Understanding that intimate partners consistently look for an outside person or another external factor to divert attention from their relational conflicts can help make sense of what’s happening when a family business, or a person in it, becomes a potent “pressure relief valve” during marital conflict. In family firms that survive and prosper into successive generations, this tendency to triangulate presents even more intense challenges.  Influential family members who underestimate the power of family business dynamics and are unable to contain and manage their conflicts can cast spouses and in-laws, in particular, in the scapegoat role.  One third-generation member of a prominent family business went so far as to claim that the old proverb about marriage: “For this reason shall a man leave his father and mother and cleave to his wife…” is not possible in a family like hers.  Indeed in family businesses, the contradictory meaning of the word “cleave” has proven to be the experience of many a young couple!

While at times the marital challenges faced by family business members are significantly magnified by the intensities of power, wealth and notoriety, they are not, in their essence, substantially different from those faced by any married couple.  A way to gain a fresh perspective on some of the mysteries of family business is to recognize that the challenges of running a family firm can become a way to regulate the predictable anxieties of couple life. For example, in the absence of a new “guiding purpose” to stabilize an entrepreneur’s marriage, the avoidance of succession planning becomes a major risk factor contributing to family conflict and business failure.

The “avoidance” of succession planning has roots in a founding couple’s developmental struggles, especially when they are strongly identified with their involvement in the family firm.  The couple may unknowingly be “buying time” in the inevitable march towards the end of life.  Additionally, avoiding succession planning prolongs the parenting stage as the founders remain vital to the support of adult children instead of facing the natural and important pain associated with their children’s developmental need to separate differentiate from the family in order to form their own adult identities.

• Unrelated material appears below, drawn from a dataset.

At the ML-DFT-HSE06 level, triclinic Ba₂Ag₃MoO₁₀ (P1̄, triclinic) shows an estimated band-gap energy of 1.30 eV. According to ML-DFT-HSE06, monoclinic U₃Ga₃Pt₂S₁₃ (C2/m, monoclinic) has an estimated band-gap energy of 1.48 eV. According to ML-GW (G₀W₀@r2SCAN), cubic SnBiAs₃S₈ (F4̄3m, cubic) has an estimated band-gap energy of 1.53 eV. At the ML-HSE06+D3 level, monoclinic As₂OSeS (P2₁/m, monoclinic) shows an estimated band-gap energy of 1.61 eV. According to ML-DFT-HSE06, tetragonal ordered Cd₀.₇₅Zn₀.₂₅Te (I4̄2m, tetragonal) has an estimated band-gap energy of 1.70 eV. At the ML-DFT-HSE06 level, orthorhombic HgIn₄Ge₄Si₅N₆ (Pmn2₁, orthorhombic) shows an estimated band-gap energy of 0.14 eV. According to ML-DFT-HSE06, Cs3ScBr6 (P-1) has an estimated band-gap energy of 4.69 eV. At the ML-DFT-HSE06 level, cubic SrLi₈Mg₂Sn (Pm3̄m, cubic) shows an estimated band-gap energy of 0.00 eV. At the ML-DFT-HSE06 level, triclinic Na₄InO₄ (P1̄, triclinic) shows an estimated band-gap energy of 2.91 eV. At the ML-DFT-HSE06 level, tetragonal Rb₂SeBr₇ (I4/mmm, tetragonal) shows an estimated band-gap energy of 0.07 eV. According to ML-GW (G₀W₀@r2SCAN), trigonal Ba₃₁YO₃₁N (P3̄, trigonal) has an estimated band-gap energy of 2.58 eV. At the ML-DFT-HSE06 level, rhombohedral GaSiTe (R3̄m, rhombohedral) shows an estimated band-gap energy of 1.19 eV. According to ML-DFT-HSE06, C14H15NO4 (P-1) has an estimated band-gap energy of 3.54 eV. According to ML-GW (G₀W₀@r2SCAN), CePu2Be12Si3N16 (P-1) has an estimated band-gap energy of 1.59 eV. At the ML-DFT-HSE06 level, Cs3AcNp2O8 (P-3m1) shows an estimated band-gap energy of 3.09 eV. According to ML-G0W0 with spin-orbit coupling, MgIn2SnN4 (R-3m) has an estimated band-gap energy of 1.70 eV. At the ML-DFT-HSE06 level, monoclinic Ti₂AlAgGeO₈ (C2/c, monoclinic) shows an estimated band-gap energy of 3.50 eV. According to ML-DFT-HSE06, Sr2La4At6Pb3 (P4/mmm) has an estimated band-gap energy of 0.00 eV. At the ML-DFT-HSE06 level, triclinic Ag₃Hg₆Sb₄As₃Se₉S₉ (P1̄, triclinic) shows an estimated band-gap energy of 1.75 eV. At the ML-DD-r2SCANH with spin-orbit coupling level, triclinic ZnAl₃SnP₅ (P1, triclinic) shows an estimated band-gap energy of 2.34 eV. According to ML-DFT-HSE06, TlAsS2 (Pc) has an estimated band-gap energy of 2.02 eV. At the ML-DFT-HSE06 level, monoclinic Sr₂MnFeF₉ (P2/c, monoclinic) shows an estimated band-gap energy of 2.90 eV. At the ML-DFT-HSE06 level, Ta15CrTe24 (P1) shows an estimated band-gap energy of 0.00 eV. According to ML-DFT-HSE06, rhombohedral CuSnO₃ (R3̄c, rhombohedral) has an estimated band-gap energy of 2.89 eV. At the ML-DFT-HSE06 level, triclinic BiMnC (P1̄, triclinic) shows an estimated band-gap energy of 0.00 eV. At the ML-DFT-HSE06 level, monoclinic SrH(O₂)₂ (C2, monoclinic) shows an estimated band-gap energy of 3.03 eV. According to ML-DFT-HSE06, monoclinic Pb₂VF₈ (C2/m, monoclinic) has an estimated band-gap energy of 3.32 eV. At the ML-G0W0 with spin-orbit coupling level, monoclinic BaB₄O₆F₂ (Cc, monoclinic) shows an estimated band-gap energy of 9.91 eV. According to ML-DFT-HSE06, HoTi4Te8 (Ama2) (remark: 4f levels left out) has an estimated band-gap energy of 0.09 eV. At the ML-DFT-HSE06 level, trigonal Zn₆Ga₁₀Ge₉N₂₆ (P3, trigonal) shows an estimated band-gap energy of 2.97 eV. At the ML-DFT-HSE06 level, monoclinic Hf₃BiTe₂Rh₃O₁₇ (C2/m, monoclinic) shows an estimated band-gap energy of 2.40 eV. At the ML-DFT-HSE06 level, tetragonal Rb₄Hg₃F₁₀ (I4/mmm, tetragonal) shows an estimated band-gap energy of 2.70 eV.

Although the challenges are formidable, there is exciting potential for business owning couples to reflect on the dynamics of their intimate relationship in the context of the financial risks, intense decision-making pressures, and rewards associated with a life led within a successful family firm. And as stewards of the world’s most powerful and enduring economic engine, they would benefit from a better understanding of how their relationship can make a profound contribution to the economic success and the personal growth of families and communities.